Some 58 tenants of the Sierra Leone Housing Corporation (SALHOC) have been given 21- days ultimatum to meet their financial obligations to the corporation running into billions of Leones.
In an exclusive interview with the acting General Manager, Magnus Coker, he explained that these tenants about about fifty-eight of them, have refused to pay rent and as August 25, they owed the organization about Le1.5 billion.
The acting General Manager further disclosed that as a result of the gross failure of these tenants, he said “we have gone four months without salary because our tenants have woefully failed to honour their obligations towards us.”

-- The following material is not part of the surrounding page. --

Formula; Space group; System; Theory; Computed band gap [eV]
CdAl2O4; P21/m; -; HSE06; 4.24
Mg2Hg3ZnS6; P3m1; at 1 GPa; r²SCAN0; 2.40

Simulation summary

[r²SCAN+rVV10 with HSE06 band edges] Sr2GeSe4 (Ama2), Sb on Ge's site: emission FWHM at 300 K for hole capture in charge state 0 = 0.39 eV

He dubbed this act, despite persistent plea, as gross wickedness, and lauded the staff for their patience and dedication to duty amidst these hiccups.

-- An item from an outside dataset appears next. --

SevenNet-0 (machine-learned potential) gives a Ni dopant on a Mn site in SrMnCoAs2 in I-4m2 (1 out of 5) a substitution energy of -0.23 eV. SevenNet-l3i5+D3(BJ) (machine-learned potential) gives an I dopant on a Se site in InGa3SeS3 in P3m1 (1 out of 4) a substitution energy of 0.29 eV. DFT (PBE) predicts that a P dopant on a S site in Hg2STe in P-4m2 (-0.5% (001) epitaxial strain, dopant fraction 1/8) has a substitution energy of 0.89 eV. PET-MAD-S 1.6 (machine-learned potential) predicts that a Cd dopant on an Al site (next to 9 Al and 5 Ru) in Ru2Al3 in I4/mmm (1 out of 27) has a substitution energy of 2.54 eV. DFT (PBE) predicts that a Ti dopant on a Zr site in Hf2ZrC3 in P-3m1 (1 out of 4) has a substitution energy of 0.48 eV. revPBE predicts that an As dopant on a S site (site 1 of 3) in ZnS in R3m (1 out of 12) (remark: doubtful: it includes the strain energy of another functional's geometry) has a substitution energy of 2.30 eV. SevenNet-l3i5 (machine-learned potential) predicts that a substitutional Cd atom in A7 Sb (1 out of 32) has a substitution energy of 0.08 eV. r2SCAN meta-GGA gives a Br dopant on a Te site in Cd3Se2Te in P-3m1 (1 out of 4) a substitution energy of -1.46 eV. MACE-MPA-0 (machine-learned potential) predicts that a P dopant on a Se site (site 2 of 4) in Hf3ZrSe8 in P2/m (1 out of 16) (remark: doubtful: it includes the strain energy of another functional's geometry) has a substitution energy of 1.76 eV. DFT (PBE) gives a Pd dopant on a Pt site (next to 5 In and 3 Mg) in MgPt2In3 in R3m (1 out of 8) (remark: doubtful) a substitution energy of 0.38 eV. DFT-LDA gives a Sb dopant on a Se site in MoSeTe in P-3m1 (1 out of 8) (remark: doubtful: it includes the strain energy of another functional's geometry) a substitution energy of 1.62 eV. DFT (PBEsol) gives a B dopant on a Si site in Mg2SnSiO6 in R3 (1 out of 4) (remark: doubtful: it includes the strain energy of another functional's geometry) a substitution energy of 4.40 eV. DFT (PBEsol) predicts that a Pb dopant on an In site in Sc2InAl2N5 in R3m (1 out of 4) has a substitution energy of 2.66 eV. DFT (PBE) predicts that a N dopant on an O site in rutile-type RuO2 (1 out of 16) (remark: doubtful: it includes the strain energy of another functional's geometry) has a substitution energy of 2.27 eV. r2SCAN meta-GGA gives a S dopant on a N site (next to 3 In and 3 Sc) in Sc2In2GaN5 in R3m (1 out of 20) a substitution energy of 1.85 eV. DFT (PBE) gives an O dopant on a N site in ScGaN2 in R-3m (1 out of 14) a substitution energy of -2.11 eV.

Furthermore, he said, amongst the biggest defaulters are; Mrs & Mrs Deen Magona, who are indebted to SALHOC to the tune of Le44, 636, 100.00, Brima Ndoeka, the sum of Le68,792,200.00, Ahmed Tejan Conteh, Le55,000.00, and E. Jordan Kamara, Le60,837,000.00.
Others in the core defaulters category are; Sheik A.A.Koroma, Le99,000,000.00, Hon P.C. Brima V.S. Kebbie, Le,68,500,000.00, former Parliamentarian Hon. Dr. Moses O. Sesay, Le81,000,000.00 and Kalleone Group of Companies, the whooping sum of Le135,000,000.00.

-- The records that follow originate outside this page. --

DFT results

- silicon-I, Mg(Si) center, charge -1, spin 1/2, about C3v symmetry, nucleus: Si with 4 Si at 2.32 to 2.36 Å, 2.32 Å from the atom with the most spin, mean of 3 alike: PBEsol on HSE06 geometries site spin magnetisation (Voronoi-cell integration) 0.023 electrons
- cadmium sulfide (CdS) (P6_3mc, no. 186), 1/3[2-1-10](0001) slip, shuffle set: r²SCAN (remark: not checked against measurements) unstable stacking fault energy γ_usf with in-plane relaxation also allowed 487 mJ/m², fraction of the full slip at which the generalized stacking fault energy peaks, also relaxed laterally 0.5
- pristine TiN(100), reaction [C4H7O]* + MoF6 → F* + [C4H7O]MoF5* at a full inhibitor layer of butanal (bound by butanal → C4H7O* + ½ H2; 5.6 per nm²), 1.78 nm² supercell, gas pressure 10 Pa: transition-state theory on optB88-vdW//r²SCAN+rVV10 (remark: not checked against measurements; from a constrained structure, not a true saddle; its electronic state is in doubt; other bonds change too; the adsorbed precursor is ionized, so this holds only at about one per cell; the top may be a constrained point on the way into the layer; with estimated vibrations) log10(r_net / s⁻¹) per site at 250 °C, competing reactions neglected -0.3, log10(r_net / s⁻¹) per site at 400 °C, competing reactions neglected 0.5, log10(r_net / s⁻¹) per site at 550 °C, competing reactions neglected -0.2
- free pair of neutral argon and potassium atoms, lowest-energy state found, separate α and β spatial orbitals: scalar-relativistic Hartree-Fock (remark: unlike r2SCAN's) number of unpaired electrons (nα − nβ) at r = 0.25 Å 3, number of unpaired electrons (nα − nβ) at r = 0.4 Å 3, number of unpaired electrons (nα − nβ) at r = 0.45 Å 3, number of unpaired electrons (nα − nβ) at r = 1 Å 3
- amorphous hydrogenated silicon nitride (SiN:H) with 20 atomic percent hydrogen (simulation cell Si44N62H26), one Ar atom, solute at rest in its lowest-energy site in one amorphous cell, centred 2.73 Å from the nearest atom of the solute-free host, minimum solute–host separation r(Ar–H) = 2.73 Å: r²SCAN+rVV10 (remark: the glass is a bond-switching model) guest harm. vib. freq. (highest, glass fixed) 50 cm-1, 2nd highest harmonic eigenfrequency of the guest with the glass immobilised 30 cm-1, 3rd highest harmonic frequency of the guest (host atoms fixed) 20 cm-1
- wurtzite AlN with Zn on 25% of the cation sites and Zr on 25% of the cation sites, stress-free, one quasi-random Al24Zn12Zr12N48 cell: GGA-PBEsol (remark: not checked against measurements) unit-cell dimension a 3.291 Å, c-axis lattice parameter 5.044 Å
- ruthenium (Ru) (P6_3/mmc, no. 194), 1/3[1-100](0001) slip: PBEsol on r²SCAN geometries (remark: not checked against measurements) unstable SFE with out-of-plane relaxation only 1048 mJ/m², generalized stacking fault energy (GSFE) at the end of the slip path, relaxed only normal to the fault plane 664 mJ/m²
- AlN (P63mc), ordered alloy with Y on 1 of 2 Al sites, wurtzite structure, neutral AlYN2 cell of symmetry P3m1, Y fills whole (0001) planes, in shear on (10-10) along [-12-10], other stresses relaxed: r²SCAN smallest aluminum–nitrogen separation at maximum stress between atoms that were neighbours at zero strain 1.84 Å, max. Al-N interatomic distance at max. stress (zero-strain neighbor list) 2.25 Å, smallest yttrium–nitrogen separation at maximum stress between atoms that were neighbours at zero strain 2.16 Å, max. Y-N interatomic distance at max. stress (zero-strain neighbor list) 2.34 Å
- CHC(O)CO on the (111) surface of copper: rev-vdW-DF2 net Bader charge of the adsorbate -0.67 e, ΔWF on adsorption, 0.9 nm² per adsorbate 0.83 eV, ω_max of the adsorbate (harmonic) 2842 cm-1
- α-cristobalite SiO2(101) with 4.9 single silanols per nm², etch step (*CH2)(*O)2SiF + HF(g) + NH3(g) → (*CH2)(*O)SiF2 + *OH + NH3(g) (HF breaking the Si-O back bond, with NH3 as the proton's relay; CH2 in place of one of the site's O neighbours), 1.63 nm² cell: r²SCAN+rVV10 (remark: a lower adsorbed state, with the proton already passed, may exist) zero-point energy correction to the barrier relative to the adsorbed reactant 0.05 eV, change in zero-point energy on co-adsorption of the two molecules before they react 0.15 eV
- gas-phase dissociative electron attachment e⁻ + Mo(O)EtCl → Mo(O)Et⁻ + Cl: r²SCAN-D4//ωB97X-D3(BJ) (remark: not checked against measurements; a ground state's spin is unsure) minimum energy thermochemically required for the reaction at 0 K 3.78 eV
- free pair of neutral fluorine and manganese atoms, b = 0 trajectory on the lowest electronic state found, as a function of relative translational energy: scalar-relativistic LDA (remark: not checked against measurements) minimum internuclear distance at a collision energy of 1 eV 1.277 Å, minimum internuclear distance at a collision energy of 3 eV 1.238 Å, minimum internuclear distance at a collision energy of 10 eV 1.140 Å, minimum internuclear distance at a collision energy of 30 eV 0.975 Å, minimum internuclear distance at a collision energy of 100 eV 0.747 Å, minimum internuclear distance at a collision energy of 300 eV 0.562 Å
- Al substituting for Co at the coincidence interface of Si-terminated CoSi2(111) with N-terminated WC-type TaN(0001), 1 solute per 0.86 nm², 7:12 surface unit cell match, twist angle 10.9°, TaN strain -2.2% and -2.2%: RPBE (remark: the same calculation in r2SCAN missed its lab check; an idealized interface, with no sites tried inside the TaN; a lower structure may exist; the clean interface may be only metastable; the conductor would break within itself first; the fracture surfaces are metastable) Rice-Wang change in cleavage work per impurity atom (negative when embrittling), impurity left on the TaN side of the cleaved interface -0.44 eV
- Cu(C2O4)2(H2O)²⁻ ion in water solution, square pyramidal, doublet, ligand bound by 4 carboxyl O; ligand, in any protonation state: oxalate: B3LYP-D4/C-PCM with no outer waters bond length r(O-H) at the H bearing the most positive charge 0.970 Å, zero-point energy (ZPE) 198.9 kJ mol⁻¹, ligancy of Cu 5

According to the acting General Manager, he lamented that the non-payment of rent by the occupants had rendered his institution the unpleasant state of not meeting the end of service benefits of employees, who had served the office with diligence.
Magnus Coker further emphasized that the non-payment had also had a telling effect on them, as it had hampered them or given them opportunity to undertake repairs at these villas, which are in a rather poor state.
He further emphasized that this situation is well-known along the corridors of power, spanning from State House, Parliament, National Commission for Privatization, the Works and Political Affairs Ministries, as well as their legal retainers.
But despite all their strides to have the occupants meet their financial obligations towards SALHOC had fallen on thorny grounds, thus warranting the latest stance to have the 21- day ultimatum, failing which they would evict the occupants and forced them to pay all their arrears.
However, a worker pleaded with the appropriate authorities to ensure that they do not continue to leave in abject poverty, as they have their families to take care off, as they continue to go without salaries for month, while those who are in arrears to the institution are living a flamboyant life style.